On the B3, musicians can play the bass, the rhythm, and match the melodic notes of a horn section, note for note. It can be beautiful and shiny. It can also be percussive and gritty.
But no matter the sound, it seems to add a lot of feeling and soul to any ensemble.
It has a big sound; and it also has a physically mammoth footprint.
Delvon Lamarr is one of today’s premier organ trio leaders, and he’s got roots here in Seattle.
During a visit to KNKX to 2017, he shared a story about how he and a couple of others had to push the big instrument through a downtown marathon route just to get to a gig.
“I couldn't drive across the marathon. I couldn't drive across the parade.

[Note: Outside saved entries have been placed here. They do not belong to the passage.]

First-principles data

At the MACE-MPA-0 (machine-learned potential) level, orthorhombic Nb₂BC (Amm2, No. 38) shows a lowest optical phonon at the zone centre (negative if imaginary) of 154.6 cm⁻¹.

First-principles data

Compound & Symmetry & Case & Method & Result \\
\hline
Mg$_3$Zn$_3$S$_2$Se$_4$ & Cm, no. 8 & - & SevenNet-l3i5 (machine-learned potential) & incompressibility 53 GPa \\
Sr$_4$AsSbBr$_2$ & P2/m, no. 10 & - & r2SCAN & total (electronic + ionic) dielectric constant 13 \\
CaYSn$_2$ & Amm2, no. 38 & - & WC & density of electronic states g(E) within roughly 0.2 eV on either side of the Fermi level 0.640 states/eV per atom; Fermi velocity averaged over the Fermi surface 3.798 10⁵ m/s \\
AgAu2InSb2 & P-4m2 & - & AM05 & ΔE$_f$ -0.1 eV/atom \\
IrAu3 & Pm-3m & - & MS2 & ΔE$_f$ 0.4 eV/atom \\
InGaAlSb3 & Cm & - & r2SCAN & mean atomic volume 31 A^3/atom \\
NbMoGe$_2$ & Imm2, no. 44 & - & r2SCAN & density of electronic states g(E) within roughly 0.2 eV on either side of the Fermi level 0.622 states/eV per atom; Fermi velocity averaged over the Fermi surface 3.062 10⁵ m/s; Drude ħω_p (rms average over x, y and z) 3.377 eV; directionally averaged resistivity–mean free path product 16.15 10⁻¹⁶ Ω m² \\
B2 CoGa & - & biaxially strained by +3% in the (111) plane & LDA & softest optical mode frequency at q = 0 (negative if unstable) 206.1 1/cm \\
Ta$_2$Ru$_2$IrCo$_3$ & C2/m, no. 12 & - & r2SCAN & electron-phonon coupling constant λ 0.366; average distance an electron travels between collisions at 300 K 6.504 nm \\
MgHf$_2$Zn & P4mm, no. 99 & - & HSEsol+SOC & calculated VBM–CBM gap 0.0 eV \\
TiMnRhSn & F$\bar{4}$3m, no. 216 & - & r2SCAN & softest optical mode frequency at q = 0 (negative if unstable) 213.0 1/cm \\
FrPdO$_2$ & Cmcm, no. 63 & - & PET-MAD-S 1.6 (machine-learned potential) & ω$_{max}$(Γ) of the simulation cell 593.5 1/cm \\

So what I had to do is, we parked over by the Seattle Center on the backside, kind of lower Queen Anne area, and me, Adam Kessler, Kareem Kandi pushed a B3, Leslie, pedals and bench all the way, I think it was like eight blocks or something like that, right down the middle of Second Avenue. I said, since there ain't no cars down here, this got to be like a world first.”
If you haven’t seen a B3 before: it’s a wooden box about three feet wide, four feet tall. It’s got two rows of piano keys and foot pedals for the bass notes. And on top of that, the organ is generally accompanied by another big box; a special rotating speaker called a "Leslie" that helps achieve the swirling sounds you often hear with the instrument.
They stopped making the classic B3 organ in 1975. That means parts for the originals are few and far between, and because they’re so old, they’re always breaking down. That’s what happened to Lamarr when he was in the KNKX studios for a session back in 2023.
“Yeah, we showed up, loaded in, turned it on… nothing…”
Lamarr made a run to Jazz Alley to see if he could find a replacement part from the Leslie there.
“So no, that didn’t work either. So it happens, you know; you play a 60–70 year old instrument, you get 60–70 year old problems.”
Lamarr’s organ trio has risen from Seattle clubs to international renown since 2015. And Lamarr was originally a drummer. He first played the instrument thanks to Washington’s own resident B3 maestro, Joe Doria.
“I used to play at the Art Bar with Joe Doria, Dan Heck. And then one day a drummer comes in and sits in. It was Julian McDonough is who it was, I didn’t know who he was back then. He sat in. I asked Joe if I could play the organ. He was like, ‘If you can.’ And so I sat down at the organ, played a blues, and it’s like I’d been playing the thing the whole time. So it ended up, that was my thing. Found an organ. Was all downhill from there.”
You can hear the B3 organ in the flesh all over town. Doria’s band McTuff plays regularly across the state, and he also loads in the mammoth instrument each and every Tuesday at the Sea Monster Lounge. McTuff and the Delvon Lamarr Organ Trio have recorded a few studio sessions here at KNKX as well.